Detecting Localized Deepfakes: How Well Do Synthetic Image Detectors Handle Inpainting?

Authors: Serafino Pandolfini, Lorenzo Pellegrini, Matteo Ferrara, Davide Maltoni

Published: 2025-12-18 15:54:51+00:00

AI Summary

This study systematically evaluates the generalization capability of detectors trained on fully synthetic images when applied to localized deepfakes created via image inpainting. The evaluation uses multiple datasets covering diverse generators, mask sizes, and manipulation techniques. Results show strong transferability for medium and large area manipulations, often outperforming dedicated ad hoc detection methods.

Abstract

The rapid progress of generative AI has enabled highly realistic image manipulations, including inpainting and region-level editing. These approaches preserve most of the original visual context and are increasingly exploited in cybersecurity-relevant threat scenarios. While numerous detectors have been proposed for identifying fully synthetic images, their ability to generalize to localized manipulations remains insufficiently characterized.
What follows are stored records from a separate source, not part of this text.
Properties predicted by machine learning for possibly hypothetical materials:

ML-r²SCAN+rVV10 with HSE06 band edges predicts that TiSe2(0001) [P-3m1] deposited on SiB3(010) [Imma] (remark: this method failed a lab check) has a φBp of 1.38 eV.
ML-r²SCAN+rVV10 with HSE06 band edges predicts that Pr(0001) [P63/mmc] deposited on Cu2CdSiSe4(010) [Pmn21] (remark: this method failed a lab check; 4f levels left out) has a φBp of 1.13 eV.
ML-r²SCAN+rVV10 with HSE06 band edges gives Pa-3 CuS2(110) on R-3 BaSnF6(10-10) (remark: this method failed a lab check) a φBp of 5.95 eV.
ML-r²SCAN+rVV10 with HSE06 band edges gives Ag2F(10-10) [P-3m1] deposited on MgSiAs2(100) [I-42d], fit 3 (remark: this method failed a lab check) a φBp of 0.47 eV.
ML-r²SCAN+rVV10 with HSE06 band edges gives ErSb(100) [Fm-3m] deposited on Al2O3(100) [C2/m], fit 2 (remark: this method failed a lab check; 4f levels left out) a φBp of 4.54 eV.
ML-r²SCAN+rVV10 with HSE06 band edges predicts that Pb(100) [Fm-3m] deposited on Se(10-10) [P3121] (remark: this method failed a lab check) has a φBp of 0.82 eV.
ML-r²SCAN+rVV10 with HSE06 band edges predicts that PrCd(111) [Pm-3m] deposited on ZrMo2O8(001) [C2/c] (remark: this method failed a lab check; 4f levels left out) has a φBp of 3.98 eV.
ML-r²SCAN+rVV10 with HSE06 band edges gives Zr5Si3(10-10) [P63/mcm] deposited on SrHfO3(010) [Pnma] (remark: this method failed a lab check) a φBp of 4.44 eV.
ML-r²SCAN+rVV10 with HSE06 band edges gives NbN(10-11) [P-6m2] deposited on InGaN2(010) [Pmc21] [wurtzite (10-10)] (remark: this method failed a lab check) a φBp of 1.83 eV.
ML-r²SCAN+rVV10 with HSE06 band edges predicts that SrHg(110) [Pm-3m] deposited on CaO(100) [Fm-3m] (remark: this method failed a lab check) has a φBp of 3.64 eV.
ML-r²SCAN+rVV10 with HSE06 band edges gives Nb3Sn(111) [Pm-3n] deposited on AlInP2(100) [P-4m2] [zincblende (110)] (remark: this method failed a lab check) a φBp of 1.14 eV.
ML-r²SCAN+rVV10 with HSE06 band edges predicts that Ti3Al(20-21) [P63/mmc] deposited on CaMnO3(100) [Pnma] (remark: this method failed a lab check) has a φBp of 2.44 eV.
ML-r²SCAN+rVV10 with HSE06 band edges gives TaAs2(20-1) [C2/m] deposited on SrO(100) [Fm-3m] (remark: this method failed a lab check) a φBp of 1.87 eV.
ML-r²SCAN+rVV10 with HSE06 band edges predicts that Mo(110) [Im-3m] deposited on ZrNbO4(110) [P2/c], fit 3 (remark: this method failed a lab check) has a φBp of 1.35 eV.
ML-r²SCAN+rVV10 with HSE06 band edges predicts that Ag(111) [Fm-3m] deposited on Ag2ZnSiS4(010) [Pc] (remark: this method failed a lab check) has a φBp of 1.69 eV.
ML-r²SCAN+rVV10 with HSE06 band edges gives TiRu(110) [Pm-3m] deposited on SnO2(100) [P42/mnm] (remark: this method failed a lab check) a φBp of 3.37 eV.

This work presents a systematic evaluation of state-of-the-art detectors, originally trained for the deepfake detection on fully synthetic images, when applied to a distinct challenge: localized inpainting detection. The study leverages multiple datasets spanning diverse generators, mask sizes, and inpainting techniques. Our experiments show that models trained on a large set of generators exhibit partial transferability to inpainting-based edits and can reliably detect medium- and large-area manipulations or regeneration-style inpainting, outperforming many existing ad hoc detection approaches.


Key findings
Detectors show strong transferability to inpainting, especially for manipulations covering medium (>20%) or large image areas. Performance degrades significantly for small manipulations (<5%) or those created by advanced generative models like Flux and Firefly. DINOv3 ViT-L/16 consistently achieved the highest AUROC scores among the tested models, highlighting the effectiveness of self-supervised vision transformers.
Approach
The study evaluates state-of-the-art deepfake detectors, originally trained for binary real-versus-fake classification on fully synthetic images (using AI-GenBench), against a corpus of localized inpainted images. Performance is analyzed across various dimensions including mask size, generator type, and compression robustness, using image-level classification without spatial supervision.
Datasets
BR-Gen, TGIF, TGIF2 (trained on AI-GenBench)
Model(s)
ResNet-50 CLIP, DINOv2 ViT-L/14, DINOv3 ViT-L/16
Author countries
Italy